Generate next action prediction from a prompt.
POST /v1/predict
curl -X POST http://192.222.50.238:8080/v1/predict \
  -H "Content-Type: application/json" \
  -d '{
    "prompt": "{\"type\":3,\"data\":{\"source\":2,\"type\":6,\"id\":42,\"x\":385,\"y\":127}}\n{\"type\":3,\"data\":{\"source\":2,\"type\":2,\"id\":42,\"x\":385,\"y\":127,\"pointerType\":0}}\n{\"type\":3,\"data\":{\"source\":2,\"type\":1,\"id\":56}}\n{\"type\":3,\"data\":{\"source\":5,\"text\":\"user@example.com\",\"isChecked\":false,\"id\":56}}",
    "max_tokens": 50,
    "temperature": 0.3
  }'

Request Body

prompt
string
required
rrweb event data as newline-delimited JSON. Each line should be a valid rrweb event object
max_tokens
integer
default:50
Maximum number of tokens to generate (range: 1-512)
temperature
float
default:0.3
Sampling temperature (range: 0.0-2.0). Lower values produce more deterministic outputs
stream
boolean
default:false
Enable streaming response (currently not implemented)

Response

{
  "text": "{\"type\":3,\"data\":{\"source\":2,\"type\":1,\"id\":67}}\n{\"type\":3,\"data\":{\"source\":5,\"text\":\"password123\",\"isChecked\":false,\"id\":67}}",
  "latency_ms": 287,
  "tokens_generated": 42
}
text
string
Generated rrweb event predictions as newline-delimited JSON
latency_ms
integer
Request processing latency in milliseconds
tokens_generated
integer
Number of tokens generated in the response

Error Responses

All errors return JSON with a standard format:
{
  "detail": "Error message describing what went wrong"
}

Status Codes

200
Success
Request completed successfully
400
Bad Request
Invalid request parameters (e.g., temperature out of range)
503
Service Unavailable
Model not ready or server not initialized
500
Internal Server Error
Unexpected server error during prediction

Performance Tips

Optimize Cache Hits: Send rrweb events in consistent session sequences to maximize prefix cache reuse. Events from the same session with consistent ordering will achieve higher cache hit rates and lower latency.
Typical Latency:
  • Single-node: ~800ms (P50), ~1.5s (P99)
  • Disaggregated: ~250ms (P50), ~450ms (P99) (in progress)
  • Cache hit rate of 90%+ dramatically reduces latency for similar event sequences

rrweb Event Format

The API expects rrweb events as newline-delimited JSON strings.

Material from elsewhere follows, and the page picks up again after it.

0.2665], ["H", 0.8333, 0.5, 0.2665], ["H", 0.0, 0.8333, 0.2665], ["H", 1.0, 0.3333, 0.2665], ["O", 0.5237, 0.4887, 0.9607], ["Y", 0.3234, 0.8116, 0.69], ["O", 0.0243, 0.5275, 0.9582], ["O", 0.2933, 0.8744, 0.9032], ["O", 0.9969, 0.7788, 0.8982], ["O", 0.6754, 0.8241, 0.9581], ["O", 0.8288, 0.1924, 0.9594], ["Lu", 0.8504, 0.7867, 0.8184], ["Lu", 0.9455, 0.3216, 0.8074], ["O", 0.4954, 0.9911, 0.661], ["Y", 0.2138, 0.2356, 0.8102], ["Y", 0.7319, 0.258, 0.8719], ["Lu", 0.1745, 0.4359, 0.8649], ["O", 0.0815, 0.2659, 0.8985], ["O", 0.5563, 0.228, 0.9064], ["O", 0.3482, 0.3977, 0.8462], ["O", 0.322, 0.8997, 0.7767], ["O", 0.3257, 0.1662, 0.6596], ["O", 0.3391, 0.4239, 0.7822], ["O", 0.645, 0.3261, 0.6615], ["O", 0.6607, 0.0474, 0.7716], ["Lu", 0.6595, 0.4936, 0.6895], ["O", 0.3094, 0.1221, 0.7181], ["Y", 0.1577, 0.9499, 0.7489], ["O", 0.7861, 0.1385, 0.8345], ["O", 0.2538, 0.1172, 0.9006], ["O", 0.2678, 0.126, 0.7787], ["Y", 0.3803, 0.0573, 0.931], ["Lu", 0.4771, 0.156, 0.6861], ["O", 0.6532, 0.589, 0.7915], ["Lu", 0.9992, 0.6454, 0.6868], ["O", 0.0291, 0.485, 0.7208], ["Y", 0.8547, 0.8494, 0.6878], ["O", 0.1425, 0.3463, 0.9591], ["O", 0.5487, 0.2603, 0.7786], ["O", 0.5463, 0.5422, 0.7239], ["O", 0.8331, 0.3933, 0.7775], ["Lu", 0.979, 0.6033, 0.8712], ["Y", 0.7029, 0.4366, 0.8079], ["Lu", 0.4196, 0.0892, 0.8069], ["Lu", 0.1568, 0.9427, 0.8685], ["O", 0.1602, 0.8072, 0.6616], ["O", 0.163, 0.3343, 0.664], ["O", 0.17, 0.8479, 0.9591], ["O", 0.6652, 0.7828, 0.8372], ["O", 0.3325, 0.1808, 0.9609], ["O", 0.96, 0.4175, 0.8505], ["Y", 0.4782, 0.5913, 0.8182], ["Y", 0.9908, 0.6017, 0.7558], ["O", 0.5087, 0.0057, 0.7166], ["O", 0.147, 0.5573, 0.8997], ["Lu", 0.9759, 0.8141, 0.9413], ["O", 0.8162, 0.6318, 0.9589], ["O", 0.8363, 0.664, 0.6618], ["O", 0.3367, 0.6616, 0.6622], ["Lu", 0.9731, 0.352, 0.9283], ["Y", 0.6633, 0.4415, 0.9295], ["Lu", 0.7252, 0.7073, 0.7513], ["Y", 0.1685, 0.1955, 0.9353], ["O", 0.2451, 0.3486, 0.7195], ["O", 0.354, 0.6722, 0.7253], ["O", 0.8237, 0.1781, 0.7191], ["O", 0.5103, 0.0095, 0.96], ["Y", 0.4183, 0.3157, 0.7475], ["O", 0.828, 0.1649, 0.6599], ["O", 0.066, 0.2611, 0.8358], ["Lu", 0.1974, 0.4558, 0.7535], ["O", 0.5318, 0.8195, 0.9048], ["O", 0.7967, 0.1367, 0.8989], ["O", 0.4674, 0.9444, 0.8341], ["O", 0.0098, 0.0057, 0.7233], ["O", 0.7141, 0.8742, 0.7231], ["Lu", 0.2077, 0.6941, 0.9359], ["O", 0.9826, 0.4847, 0.6597], ["O", 0.6883, 0.8505, 0.6619], ["O", 0.0363, 0.25, 0.774],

Common event types:
  • Type 2 (Meta): Page metadata and viewport info
  • Type 3 (Incremental): User interactions (clicks, input, scroll, etc.)
    • source: 2 = MouseInteraction
    • source: 5 = Input
    • source: 3 = MouseMove
  • Type 4 (IncrementalSnapshot): DOM mutations
Example event structure:
{
  "type": 3,
  "data": {
    "source": 2,
    "type": 2,
    "id": 42,
    "x": 385,
    "y": 127,
    "pointerType": 0
  }
}